Task description: Every line of the entries below from the one containing "Ca2ZrTiSi2O10 (P-1) by" to the one containing "LiMg4Os2H13 (P63/mmc), Zn", both ends included, must be written out exactly. No other line belongs in the answer.

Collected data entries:

********

Computed values

the gas-phase dissociative electron attachment e⁻ + SnHMe → SnMe⁻ + H was studied in CCSD(T)//ωB97X-D3(BJ) (remark: not checked against measurements), where its reaction threshold energy from thermochemistry at 0 K equals 1.67 eV. Within transition-state theory on optB88-vdW//r2SCAN+rVV10, Mo(CO)6 adsorbed on a full inhibitor layer of ethanethiol (bound by EtSH → C2H5S* + ½ H2; 5.9 per nm²) on clean molybdenum (110) surface (1.54 nm² cell, gas at 10 Pa) (remark: not checked against measurements; with estimated vibrations) is found to have a log10(equilibrium coverage) of the molecularly adsorbed species at 250 °C, as a fraction of sites and with reactions neglected of -7.9. acetic acid adsorbed on 4H-SiC(0001), with one OH on each top Si atom (coverage 1.02 per nm², intact) was studied in ωB97M-V//r2SCAN+rVV10 (remark: not checked against measurements; an idealized termination), where its adsorbate binding energy Eb (more negative = stronger binding) equals -0.61 eV. Within PBEsol, perovskite SrSnO3 ((001) film at +2% biaxial strain, space group Pnma) (remark: not checked against measurements) is found to have a lowest zone-center optical phonon frequency of the 20-atom cell without LO-TO splitting of 86 cm⁻¹ and a max. optical phonon freq. at Γ (20-atom cell, no NAC) of 688 cm⁻¹. Within r2SCAN+rVV10, Pd_6/GaN(101̄0) (clean surface) (unreacted with the surface) (remark: this method missed its lab check; a larger cell may hold a lower, longer shape) is found to have an energy of the heaped or upright form less the flat-lying form of 0.12 eV. Within DD-RSH-CAM, nitrogen in an interstitial position (Nᵢ) in rhombohedral TiZrPb₂O₆ in R3m (remark: a lower state may be missing; this method missed its lab check on levels) is found to have a zero-phonon line (ZPL) for electron capture at q = 0 of 2.26 eV, a structural relaxation energy after a defect of charge 0 captures an electron of 1.16 eV, a mean phonon energy Eph for capture of an electron by the 0 charge state of 74 meV, a classical barrier for electron capture by multiphonon emission at a center of charge 0 of 0.26 eV, a luminescence band maximum for radiative capture of an electron by the defect with charge 0 of 1.10 eV and a 300 K emission peak width (FWHM) for capture of a CBM electron by the 0 charge state of 0.73 eV. Within HSE06 ΔSCF, an N atom (bonded to 1 H at 1.02 Å and 3 Ga at 1.96 to 1.98 Å; 1.0 Å into the Al0.25Ga0.75N from the interface at the N face (000-1) of Al0.25Ga0.75N) in a stack of Al₂O₃ on (0001)-oriented Al₀.₂₅Ga₀.₇₅N (remark: atoms' shifts narrowly missed their lab check; one small model of the interface; the glass has partly ordered) is found to have a N 1s core-electron binding energy shift (ΔCEBE), with the Al₀.₂₅Ga₀.₇₅N interior average set to zero of 1.02 eV. Within r2SCAN+rVV10, N-doped m-ZrO₂ (P21/c), 3.12% of anion sites substituted, with 1.56% compensating O vacancies (stress-free, Zr32O61N2 cell) is found to have a Born effective charge Z* of Zr (average) of 5.27 e, a Born effective charge Z* of N (average) of -3.22 e and a Born effective charge Z* of O (average) of -2.66 e. initially bare rutile TiO2(110), after replacing 2.6 O per nm² by 2 F each (1.15 nm² cell) was studied in r2SCAN+rVV10 (remark: sensitive to the slab's thickness), where its broken backbonds per supercell equals 0.0. Within PBEsol on HSE06 geometries, the vacancy–tellurium complex (Va_Si–Te_Si) in diamond cubic Si in Fd3̄m (charge -1, spin 1/2, about Cs symmetry) is found to have a net spin magnetization summed over all Si sites of 0.98 electrons and a net spin magnetization summed over all Te sites of 0.02 electrons. the HF-aided reaction of liquid water with SiH(SiH₃)₂-F (a cluster model of silicon after a halogen etch) that breaks the Si-F bond (3 further explicit waters, etchant at 1 mol/L, direct path with no adduct) was studied in ωB97M-V/SMD//B3LYP-D4 (remark: this method missed its lab check), where its relative Gibbs energy of the pre-reactive complex (25 °C, separated reactants as zero) equals 26.7 kJ mol⁻¹, its Gibbs free energy of the transition state (Si–O formation, Si–F cleavage, 5 H transfers) relative to the separated reactants at 25 °C equals 67.2 kJ mol⁻¹ and its Gibbs free energy of the product complex relative to the separated reactants at 25 °C equals 49.7 kJ mol⁻¹. Within HSE06, an O vacancy with added NH near the interface of amorphous Al2O3 on amorphous InGaZnO4 (0.2 Å into the amorphous InGaZnO4 from interface 1) (remark: one site in one model; a lower structure may be missing; not checked against measurements) is found to have a BE w.r.t. free NH radical (EF at amorphous InGaZnO₄ CB minimum, positive = bound) of 4.25 eV.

Calculated properties

Compound & Space group & Method & Remark & Result \\
\hline
B₂GaTi₂ & Cmmm & r²SCAN & - & interband ε2 (0.5 eV) 38; interband ε2 (0.75 eV) 32; interband ε2 (1 eV) 32; interband ε2 (1.25 eV) 29; interband ε2 (1.5 eV) 22; interband ε2 (2 eV) 18 \\
TeZr₂ & C2/m & HSE & - & calculated band gap 0.0 eV \\
Cs₂Cu₃F₁₂Zr & R3̄m & HSE & - & calculated band gap 4.7 eV \\
DyGePd & Imm2 & r²SCAN & - & formation energy -1.1 eV/atom \\
DyCo4B & P6/mmm & r²SCAN & metallic, and in good metals electrons carry most of the heat & bulk over shear modulus 2.17; longitudinal sound speed 5.43 km/s; transverse sound speed 2.90 km/s; mean sound speed 3.24 km/s; Debye temperature 419 K; minimum lattice thermal conductivity 1.2 W/(m K) \\
GeMg₄Rh₅ & P4/mmm & r²SCAN & - & field gradient Vzz (Ge) -3.99 ×10²¹ V/m²; field gradient's asymmetry (Ge) 0.00; quadrupole coupling size (Ge) 18.9 MHz; highest NQR line (Ge) 3.15 MHz \\
Ac₃K₄O₈Pu & R3̄m & r2SCAN+U & - & magnetic moment 0.3 μB/atom \\
C₁₁H₉ClN₄O₄ & P1̄ & r2SCAN+rVV10 & - & mean Bader charge (C) 0.46 e; mean Bader charge (H) 0.27 e; mean Bader charge (O) -0.88 e; mean Bader charge (N) -0.91 e; mean Bader charge (Cl) -0.23 e \\
H₆Li₃Tc & Pnnm & r²SCAN & - & interband ε2 (3 eV) 4.5; interband ε2 (5 eV) 3.5 \\
Cl₆Cs₃Sn & P2₁/c & r2SCAN+rVV10 & - & formation energy -1.9 eV/atom \\
Ti2Ta4In3C3 & C2/c & r²SCAN & - & mean Bader charge (Ti) 1.45 e; mean Bader charge (Ta) 1.27 e; mean Bader charge (In) -0.61 e; mean Bader charge (C) -2.05 e \\
CoLa₂O₆Sn & C2/m & r2SCAN+U & - & largest spin moment within a sphere 2.60 μB \\
ordered AgAlSe₀.₅S₁.₅ & C2 & r²SCAN & - & band centre from the valence band top (filled shells, S 3p) -3.04 eV \\
Ag₅Sc₆Zn & Immm & r²SCAN & - & wavelength (dip in reflectance) 540 nm; reflectance (dip in reflectance) 34 % \\
BSe₅Y₆ & C2/m & r²SCAN & - & states at the Fermi level 0.38 per eV per atom \\
CoFe₃Zr₂ & R3̄m & r²SCAN & - & magnetisation 0.92 T; spin polarisation at Fermi level -7 % \\
C15H15NO2 & P-1 & r2SCAN+rVV10 & - & energy above hull 159 meV/atom; cohesive energy 5.04 eV/atom; density 1.42 g/cm³ \\
Ba₂Pt & P4₂/mnm & r²SCAN & - & absorption of a small sphere in water (400 to 700 nm) 30 μm²/μm³; absorption of a small sphere in water (700 to 1350 nm) 7.4 μm²/μm³ \\
CrNa₂S₆Ti₂ & C2/m & r²SCAN & - & nearest neighbours (Cr–S) 2.42 Å; nearest neighbours (Ti–S) 2.43 Å; nearest neighbours (Na–S) 2.82 Å \\
Au₂MnZn₅ & I4/mmm & r²SCAN & - & mean Bader basin volume (Mn) 13.0 Å³; mean Bader basin volume (Au) 19.4 Å³; mean Bader basin volume (Zn) 13.5 Å³ \\
Co₇Zn & Fm3̄m & r²SCAN & - & interband ε2 (0.5 eV) 215; interband ε2 (0.75 eV) 63; interband ε2 (1 eV) 44; interband ε2 (1.25 eV) 26; interband ε2 (1.5 eV) 21; interband ε2 (2 eV) 16 \\
AlPd₄Sb & Pnma & r²SCAN & - & resistivity times mean free path along worst axis 30.2 ×10⁻¹⁶ Ω m² \\
CsF₆SiTl & P312 & r²SCAN & - & electrons per atom (filled shells, Cs 5p) 6.0; band centre from the valence band top (filled shells, Cs 5p) -5.52 eV; electrons per atom (filled shells, Tl 6s) 1.9; band centre from the valence band top (filled shells, Tl 6s) -1.57 eV; electrons per atom (filled shells, Tl 6p) 0.3; band centre from the valence band top (filled shells, Tl 6p) -3.20 eV \\
Mg2VWO6 & P1 & r2SCAN+U & - & volume 11 Å³/atom \\
NSc₂ & P6₃mc & r²SCAN & - & Neel temperature 213 K; mean field temperature 287 K; Curie Weiss temperature 238 K; magnon bandwidth 528 meV \\
CaGaSb & Cmcm & r2SCAN+rVV10 & - & colour CIELAB (L*) 73; colour CIELAB (a*) -3; colour CIELAB (b*) -6; colour CIELAB (C*) 7 \\
La₂O₂Pt & I4/mmm & r2SCAN shifted to the HSE06 gap & - & calculated onset above band gap 0.04 eV; onset of direct absorption at 10 per μm 1.57 eV; direct absorption at 589 nm 36 per μm; efficiency of an ideal solar cell 0.5 μm thick by direct absorption 31.5 % \\
AsGeZr & Pnma & r²SCAN & - & states at the Fermi level per eV per atom of its element (Zr 4d) 0.69; states at the Fermi level per eV per atom of its element (Ge 4s) 0.046; states at the Fermi level per eV per atom of its element (Ge 4p) 0.34; states at the Fermi level per eV per atom of its element (As 4s) 0.023; states at the Fermi level per eV per atom of its element (As 4p) 0.30 \\
BiIrTh & F4̄3m & r2SCAN+rVV10 & - & nearest neighbours (Ir–Bi) 2.94 Å; nearest neighbours (Th–Ir) 2.94 Å \\
SmNiGe2 & Cmcm & r²SCAN & - & nearest neighbours (Ni–Ge) 2.31 Å; nearest neighbours (Sm–Ge) 3.14 Å \\
Ti4N & Pm-3m & r²SCAN & - & wavelength (dip in reflectance) 520 nm; reflectance (dip in reflectance) 45 % \\
Ag₃Sc₅ & P6₃/mcm & r²SCAN & - & nearest neighbours (Sc–Sc) 2.80 Å; nearest neighbours (Sc–Ag) 2.92 Å \\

Computed values

rhombohedral WMoN in R3m, rhombohedral; PBE; E_f -0.18 eV per atom
Heusler LiPd2Ge in Fm-3m; LDA; average volume per atom 13.1 Å^3/atom
tetragonal Na2Zn in I4/mcm, tetragonal, lattice parameters set to Na2Au values; PBEsol; resistivity ρ at 300 K 11.5 μΩ·cm
VTa2C3 in P-3m1; LAK; average volume per atom 10.7 Å^3/atom
rhombohedral elemental bismuth in R-3m, rhombohedral; PET-OMAD-S (machine-learned potential); elastic tensor component C44 16.78 GPa; ν (Hill average) 0.316; v_L (polycrystal) 2.300 km s⁻¹; isotropic aggregate V_S 1.193 km s⁻¹; Debye temperature (elastic) 122.2 K [expt.: C44 10.8 GPa (trigonal, single crystal, 293 K), Poisson's ratio 0.33 (α-As type), longitudinal speed of sound 2.18 km/s (bulk (plate) velocity), transverse speed of sound 1.1 km/s (polycrystal, 293 K), Debye temperature 119 K (rhombohedral)]
tetragonal Cd2PbS3 in I-4m2, tetragonal; PBEsol+D3 (remark: without LO-TO splitting); highest-frequency Γ mode without LO–TO splitting 293 cm-1
hexagonal V2CN in P-6m2, hexagonal; r²SCAN; E_f -0.87 eV per atom
trigonal ScAlN2 in P3m1, trigonal; PBEsol; unit cell dimension a 3.327 angstrom; c-axis lattice parameter 5.117 angstrom; crystallographic density D_x 3.383 g/cm^3; avg. NN distance r_NN 1.940 angstrom
cubic TaWTiRu in F-43m, cubic; r²SCAN (remark: without LO-TO splitting); highest-frequency Γ mode without LO–TO splitting 291 cm-1
tetragonal In4P3As in I-42m, tetragonal; LDA; elastic tensor component C13 54.72 GPa; elastic tensor component C33 97.44 GPa; elastic tensor component C44 44.10 GPa; ν (Hill average) 0.294; empirical-model Hv 4.979 GPa; v_L (polycrystal) 4.681 km s⁻¹
anti-NiAs-type niobium(III) nitride; PW91; N(E) within ~0.2 eV of E_F 0.199 states/eV per atom; Fermi-surface average of v_F 4.700 10⁵ m/s
NiAs-type magnesium selenide in P6_3/mmc, hexagonal; PBEsol (remark: without LO-TO splitting); highest-frequency Γ mode without LO–TO splitting 370 cm-1
rock-salt baria; LDA; G_VRH 40.68 GPa; Hill-averaged Young's modulus 105.5 GPa; elastic tensor component C11 155.9 GPa; elastic tensor component C12 51.34 GPa; elastic tensor component C44 34.37 GPa; highest zone-center phonon frequency of the computed cell 167.7 cm-1 [expt.: shear modulus 36.7 GPa (rock salt, 280 K, adiabatic, Hill average of single-crystal constants, ultrasonic pulse), C11 125.7 GPa (single crystal, 293 K, ultrasonic), C12 50 GPa, C44 34.4 GPa (cubic, single crystal, 298 K)]
hexagonal LiGaGe in P6_3mc, hexagonal; PBE (remark: doubtful: it includes the strain energy of another functional's geometry); E_f -0.27 eV per atom
trigonal AlTaCN in P3m1, trigonal; PBEsol; N(E) within ~0.2 eV of E_F 0.486 states/eV per atom; Fermi-surface average of v_F 2.585 10⁵ m/s; G_VRH 79.89 GPa; Hill-averaged Young's modulus 211.5 GPa; elastic tensor component C11 337.1 GPa; elastic tensor component C12 127.0 GPa
scheelite strontium tungsten oxide; PET-OMAD-S (machine-learned potential); G_VRH 30.27 GPa; Hill-averaged Young's modulus 79.33 GPa; elastic tensor component C11 117.0 GPa; elastic tensor component C12 64.12 GPa; elastic tensor component C13 42.90 GPa; elastic tensor component C33 100.8 GPa
zinc-blende boron monophosphide, -1% uniaxial deformation along [110]; GFN1-xTB (tight binding); average volume per atom 11.9 Å^3/atom [expt.: unstrained BP (F-43m): volume 11.77 Å³/atom (diffraction)]
rhombohedral Ga2PAs in R-3m, rhombohedral; PBE; E_f -0.03 eV per atom
cubic strontium dichloride, +1% (110) biaxial strain; GW (G0W0 from PBE); theoretical band-gap energy 7.69 eV [expt.: unstrained SrCl2 (Fm-3m): band gap 7.5 eV (Cl K and L2)]
PbCl2-type barium dichloride; PBEsol (remark: without LO-TO splitting); highest-frequency Γ mode without LO–TO splitting 205 cm-1
tetragonal GaAlSb2 in P-4m2, tetragonal, +2.4% (001) biaxial strain; r²SCAN; relative change in the (001) interplanar spacing -2.241 %
rhombohedral TaHfC2 in R-3m, rhombohedral; PBEsol; bulk modulus B 301 GPa
cubic Ta (elemental tantalum) in Im-3m, cubic, biaxially strained by +1% in the (001) plane, cell otherwise fixed; PBEsol; N(E) within ~0.2 eV of E_F 1.332 states/eV per atom; Fermi-surface average of v_F 5.998 10⁵ m/s; unscreened plasma energy averaged over polarisation directions 8.895 eV; ω_p (basal plane) 8.858 eV; free-carrier plasma energy in the c direction 8.967 eV; direction-averaged ρλ 4.224 10⁻¹⁶ Ω m² [expt.: unstrained Ta (Im-3m): plasma energy 6.2 eV, plasma energy 7.2 eV (295 K, Drude fit)]
tetragonal MgCdS2 in P-4m2, tetragonal, +1% (001) biaxial strain; PET-OMAD-S (machine-learned potential); E_strained − E_unstrained 0.664 meV atom⁻¹; avg. in-plane stress (+ = tension) 0.443 GPa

Computed values

RhVO4 (Cmcm), (112) surface, 2 O termination above O, from the bulk band edges by HSE06 => ionization potential (IP) 7.46 eV
La2Pd4Pt2B (I4/mmm), (101) surface, ending in LaPd2Pt over B by r2SCAN => surface energy σ 1.01 J m-2
Ni2V2O7 (C2/m), (110) surface, O termination above O and Ni by r2SCAN+U => surface energy σ 0.75 J m-2
Ga2SbAs (I-42d), Mg on Ga's site by DD-RSH-CAM => acceptor ionization energy (0/−) 0.01 eV, acceptor level (0/−) below Ec 1.19 eV
FeCoSn4 (I422), (110) surface, ending in half a plane of Sn over Sn and FeCo by r2SCAN => workfunction 4.60 eV
Ca2CrSbO6 (P21/c), (10-1) surface, ending in 2 O over O by r2SCAN+U => outward displacement of the outermost O atoms relative to the slab centre -0.18 Å
Ba3FeO5 (Pnma) by r2SCAN+U => volume per atom 17.6 Å^3/atom
SrMg2Sb2 (P-3m1), interstitial Sb by r2SCAN+rVV10 with HSE06 band edges (remark: further charges may be stable) => acceptor ionization energy (0/−) 0.89 eV, acceptor level (0/−) below Ec 0.61 eV
LaAuGe0.75Sn0.25 (P63mc), random alloy by r2SCAN => volume per atom 24.6 Å^3/atom
half-Heusler LaPdBi, palladium vacancy (VPd), under the most favorable growth conditions for the defect by r2SCAN+rVV10 with HSE06 band edges => defect formation energy at the valence band maximum (q = 0) 0.23 eV
RbAgSe4 (P2_12_12_1), hydrogen in an interstitial position (H_i) by r2SCAN+rVV10 with HSE06 band edges => unpaired-electron count n_unp at a net charge of +1 0.00, unpaired-electron count n_unp at a net charge of 0 1, unpaired-electron count n_unp at a net charge of -1 0.00
rutile SnO2 (P4_2/mnm), zinc–fluorine complex (ZnSn–FO) by r2SCAN => pairing energy (energy released on pairing) for (F_O-Zn_Sn)^× from F_O^• + Zn_Sn′ 1.05 eV, pairing energy (energy released on pairing) for (F_O-Zn_Sn)′ from F_O^• + Zn_Sn′′ 1.46 eV
Nb2OF8 (P2/c), fluorine vacancy (VF), 4g (0.46, 0.1, 0.08), in the defect's most favourable growth limit by r2SCAN+rVV10 with HSE06 band edges => formation energy ΔEf with the Fermi level at the center of the bandgap -0.84 eV
3C-SiC (F-43m), O on C's site next to O on C's site by r2SCAN => pairing energy (energy released on pairing) for (O_C-O_C)^•••• from O_C^•• + O_C^•• -1.59 eV, pairing energy (energy released on pairing) for (O_C-O_C)^•• from O_C^• + O_C^• 0.60 eV
LiCuCO3 (P21/c), Zn on Cu's site by r2SCAN with HSE06 band edges => ZPL of the conduction-band-to-defect transition (initial charge state +1) 1.83 eV, Franck–Condon relaxation energy on electron trapping by the +1 charge state 1.01 eV, mean phonon energy of the q → q − 1 electron-capture transition with q = +1 64 meV, lower limit of the Huang-Rhys parameter for electron capture at q = +1 15.9, classical electron capture barrier ΔEb (initial charge +1) 0.17 eV, peak emission energy Eem for electron capture at charge +1 (if radiative) 0.82 eV
LiYSiO4 (P2_1/c), (001) surface, O termination above O and Li, from the bulk band edges by r2SCAN => ionization potential (IP) 7.87 eV
K2GeAs2 (Ibam), oxygen dopant on an arsenic site (OAs), under the most favorable growth conditions for the defect by r2SCAN+rVV10 with HSE06 band edges (remark: further charges may be stable) => formation energy ΔEf with the Fermi level at the center of the bandgap 1.27 eV
AgIn2SbTe2 (I-4m2), (112) surface, InTe termination above AgSb by r2SCAN+rVV10 => outward displacement of the outermost In atoms relative to the slab centre -1.23 Å, outward displacement of the outermost Te atoms relative to the slab centre -0.33 Å
ZrSeS2 (P2_1/m), (102) surface, half a plane of S termination above half a plane of S, Zr, half a plane of S, Se, Se, half a plane of S and Zr, from the bulk band edges by r2SCAN+rVV10 => E_vac − E_CBM 4.53 eV
MgCd3Te4 (I-42m), (110) surface, Cd2Te2 termination above MgCdTe2, from the bulk band edges by HSE06 => ionization potential (IP) 5.97 eV
Ba4Zn3Al (Pmm2), (011) surface, 2 Ba termination above 2 Zn by r2SCAN => workfunction 1.89 eV
PbSnTe2 (R3m), (10-14) surface, Sn termination above Te, from the bulk band edges by r2SCAN+rVV10 => E_vac − E_CBM 3.83 eV
Ca2ZrTiSi2O10 (P-1) by r2SCAN with HSE06 band edges (remark: only lower bounds) => p-type pinning level above the valence band edge 1.71 eV, n-type doping limit (E_CBM − EF) 0.04 eV
LiMg4Os2H13 (P63/mmc), Zn on Li's site by DD-RSH-CAM => transition level (+/−) above Ev 4.33 eV, transition level (+/−) below Ec 1.48 eV
Mg3ZnO4 (Cm), (11-1) surface, MgZnO2 termination above Mg2O2, from the bulk band edges by HSE06 => E_vac − E_CBM 2.60 eV
zircon-type ZrSiO4, vacancy–phosphorus complex (VSi–PSi) by r2SCAN (remark: P_Si–v_Si can rearrange into a lower defect) => transition level (0/3−) above Ev 1.72 eV
La5Zn2Sn (I4/mcm), (001) surface, half a plane of Sn termination above 2 La by r2SCAN => directionally averaged tensile surface stress 1.1 N/m
Sr2ZnN2 (I4/mmm), strontium vacancy (VSr), under the most favorable growth conditions for the defect by r2SCAN with HSE06 band edges => defect formation energy at the valence band maximum (q = +2) 3.20 eV, defect formation energy at the valence band maximum (q = -2) 5.78 eV
monoclinic Ga2O3, vacancy–calcium complex (VGa–CaGa) by r2SCAN (remark: Ca_Ga–v_Ga(-3) may not be converged; Ca_Ga–v_Ga can rearrange into a lower defect) => transition level (−/3−) above Ev 1.53 eV
Ti8CN7 (Fm-3m), dilute Al solute by r2SCAN (remark: it replaces Ti) => E_sol at the solubility limit 1.01 eV, change in volume on solute incorporation -1.9 Å³ per solute atom
Cu2HgGeSe2S2 (C2), (110) surface, ending in half a plane of Hg over Se and, on the other side, ending in half a plane of Hg over S by r2SCAN => surface energy averaged over both terminations 0.41 J m-2, half the trace of the mean surface stress tensor (tensile positive) -0.2 N/m
Y4N3 (R-3m) by r2SCAN+rVV10 => nearest-neighbour Y–N distance 2.34 Å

********

Task solution:
Ca2ZrTiSi2O10 (P-1) by r2SCAN with HSE06 band edges (remark: only lower bounds) => p-type pinning level above the valence band edge 1.71 eV, n-type doping limit (E_CBM − EF) 0.04 eV
LiMg4Os2H13 (P63/mmc), Zn on Li's site by DD-RSH-CAM => transition level (+/−) above Ev 4.33 eV, transition level (+/−) below Ec 1.48 eV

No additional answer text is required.